▸ **Required work**
Please repeat the lines below, exactly and only, from the one that holds "Mo(110), with half" through the one that holds "HfCp(NMe2)3 → C11H22HfN3*".

-- Opening Marker --

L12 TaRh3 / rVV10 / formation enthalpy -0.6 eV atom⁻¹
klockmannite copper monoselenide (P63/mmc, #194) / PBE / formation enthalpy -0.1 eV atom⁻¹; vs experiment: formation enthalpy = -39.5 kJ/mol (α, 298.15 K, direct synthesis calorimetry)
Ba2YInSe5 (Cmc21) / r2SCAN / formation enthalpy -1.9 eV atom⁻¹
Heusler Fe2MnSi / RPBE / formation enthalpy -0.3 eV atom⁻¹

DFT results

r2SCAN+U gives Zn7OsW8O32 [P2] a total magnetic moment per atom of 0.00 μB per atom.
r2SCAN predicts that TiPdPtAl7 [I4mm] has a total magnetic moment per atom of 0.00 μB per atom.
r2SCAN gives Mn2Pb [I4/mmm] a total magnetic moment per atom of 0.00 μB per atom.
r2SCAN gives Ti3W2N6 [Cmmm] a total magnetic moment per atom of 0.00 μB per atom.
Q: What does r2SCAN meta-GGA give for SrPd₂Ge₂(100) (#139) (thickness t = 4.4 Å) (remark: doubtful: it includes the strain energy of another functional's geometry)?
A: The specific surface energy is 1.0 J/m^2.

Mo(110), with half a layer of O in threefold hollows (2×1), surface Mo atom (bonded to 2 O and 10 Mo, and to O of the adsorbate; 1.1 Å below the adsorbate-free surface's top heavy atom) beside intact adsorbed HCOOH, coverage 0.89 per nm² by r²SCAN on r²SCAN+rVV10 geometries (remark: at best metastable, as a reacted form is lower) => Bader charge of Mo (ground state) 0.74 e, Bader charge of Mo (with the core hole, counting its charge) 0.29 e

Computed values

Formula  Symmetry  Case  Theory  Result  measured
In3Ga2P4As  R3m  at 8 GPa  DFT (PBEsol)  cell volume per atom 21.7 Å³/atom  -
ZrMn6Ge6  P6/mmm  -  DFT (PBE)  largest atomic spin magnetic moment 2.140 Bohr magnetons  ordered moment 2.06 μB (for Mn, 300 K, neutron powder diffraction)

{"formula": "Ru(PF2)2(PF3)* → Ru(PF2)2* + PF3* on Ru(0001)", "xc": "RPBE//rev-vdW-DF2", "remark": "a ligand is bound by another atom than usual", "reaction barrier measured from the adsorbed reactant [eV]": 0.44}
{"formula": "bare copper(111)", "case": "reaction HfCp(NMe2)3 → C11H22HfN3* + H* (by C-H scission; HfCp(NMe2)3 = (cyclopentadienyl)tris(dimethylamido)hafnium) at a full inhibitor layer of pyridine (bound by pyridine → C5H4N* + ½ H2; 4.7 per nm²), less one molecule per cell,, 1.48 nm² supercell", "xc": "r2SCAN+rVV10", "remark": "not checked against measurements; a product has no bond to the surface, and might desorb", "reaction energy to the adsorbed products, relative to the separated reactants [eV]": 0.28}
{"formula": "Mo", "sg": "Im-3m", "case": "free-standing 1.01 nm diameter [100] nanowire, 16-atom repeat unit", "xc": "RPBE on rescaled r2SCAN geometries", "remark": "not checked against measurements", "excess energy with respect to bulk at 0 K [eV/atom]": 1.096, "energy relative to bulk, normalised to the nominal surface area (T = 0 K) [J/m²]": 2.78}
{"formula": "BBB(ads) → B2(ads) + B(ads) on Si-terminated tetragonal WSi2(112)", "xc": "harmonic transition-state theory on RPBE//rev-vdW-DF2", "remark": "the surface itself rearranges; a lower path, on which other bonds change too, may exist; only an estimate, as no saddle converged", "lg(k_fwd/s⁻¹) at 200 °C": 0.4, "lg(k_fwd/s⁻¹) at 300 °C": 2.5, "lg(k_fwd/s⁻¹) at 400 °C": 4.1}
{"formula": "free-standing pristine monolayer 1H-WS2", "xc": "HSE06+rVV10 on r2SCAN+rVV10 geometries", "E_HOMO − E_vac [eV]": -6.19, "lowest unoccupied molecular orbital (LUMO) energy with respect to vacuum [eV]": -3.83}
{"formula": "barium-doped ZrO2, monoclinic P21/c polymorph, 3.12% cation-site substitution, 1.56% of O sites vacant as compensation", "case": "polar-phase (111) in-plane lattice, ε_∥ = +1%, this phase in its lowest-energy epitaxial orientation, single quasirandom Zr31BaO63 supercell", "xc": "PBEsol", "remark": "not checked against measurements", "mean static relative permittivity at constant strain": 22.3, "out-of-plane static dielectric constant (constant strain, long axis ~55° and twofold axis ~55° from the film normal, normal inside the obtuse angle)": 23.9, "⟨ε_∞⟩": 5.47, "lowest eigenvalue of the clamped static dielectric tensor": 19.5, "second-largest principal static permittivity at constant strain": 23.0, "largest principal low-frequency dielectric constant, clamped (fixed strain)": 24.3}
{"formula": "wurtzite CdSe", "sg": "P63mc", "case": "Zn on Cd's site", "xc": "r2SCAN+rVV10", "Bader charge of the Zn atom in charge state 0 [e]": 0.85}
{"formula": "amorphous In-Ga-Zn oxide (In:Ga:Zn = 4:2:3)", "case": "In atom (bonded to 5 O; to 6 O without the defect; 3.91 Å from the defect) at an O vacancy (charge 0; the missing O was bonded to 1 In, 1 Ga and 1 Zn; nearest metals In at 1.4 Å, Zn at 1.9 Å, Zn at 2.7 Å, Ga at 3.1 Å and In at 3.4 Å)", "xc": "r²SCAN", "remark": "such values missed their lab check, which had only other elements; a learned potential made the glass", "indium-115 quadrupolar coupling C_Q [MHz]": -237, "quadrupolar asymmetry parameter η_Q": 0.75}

-- Closing Marker --

▸ **Result**
Mo(110), with half a layer of O in threefold hollows (2×1), surface Mo atom (bonded to 2 O and 10 Mo, and to O of the adsorbate; 1.1 Å below the adsorbate-free surface's top heavy atom) beside intact adsorbed HCOOH, coverage 0.89 per nm² by r²SCAN on r²SCAN+rVV10 geometries (remark: at best metastable, as a reacted form is lower) => Bader charge of Mo (ground state) 0.74 e, Bader charge of Mo (with the core hole, counting its charge) 0.29 e

Computed values

Formula  Symmetry  Case  Theory  Result  measured
In3Ga2P4As  R3m  at 8 GPa  DFT (PBEsol)  cell volume per atom 21.7 Å³/atom  -
ZrMn6Ge6  P6/mmm  -  DFT (PBE)  largest atomic spin magnetic moment 2.140 Bohr magnetons  ordered moment 2.06 μB (for Mn, 300 K, neutron powder diffraction)

{"formula": "Ru(PF2)2(PF3)* → Ru(PF2)2* + PF3* on Ru(0001)", "xc": "RPBE//rev-vdW-DF2", "remark": "a ligand is bound by another atom than usual", "reaction barrier measured from the adsorbed reactant [eV]": 0.44}
{"formula": "bare copper(111)", "case": "reaction HfCp(NMe2)3 → C11H22HfN3* + H* (by C-H scission; HfCp(NMe2)3 = (cyclopentadienyl)tris(dimethylamido)hafnium) at a full inhibitor layer of pyridine (bound by pyridine → C5H4N* + ½ H2; 4.7 per nm²), less one molecule per cell,, 1.48 nm² supercell", "xc": "r2SCAN+rVV10", "remark": "not checked against measurements; a product has no bond to the surface, and might desorb", "reaction energy to the adsorbed products, relative to the separated reactants [eV]": 0.28}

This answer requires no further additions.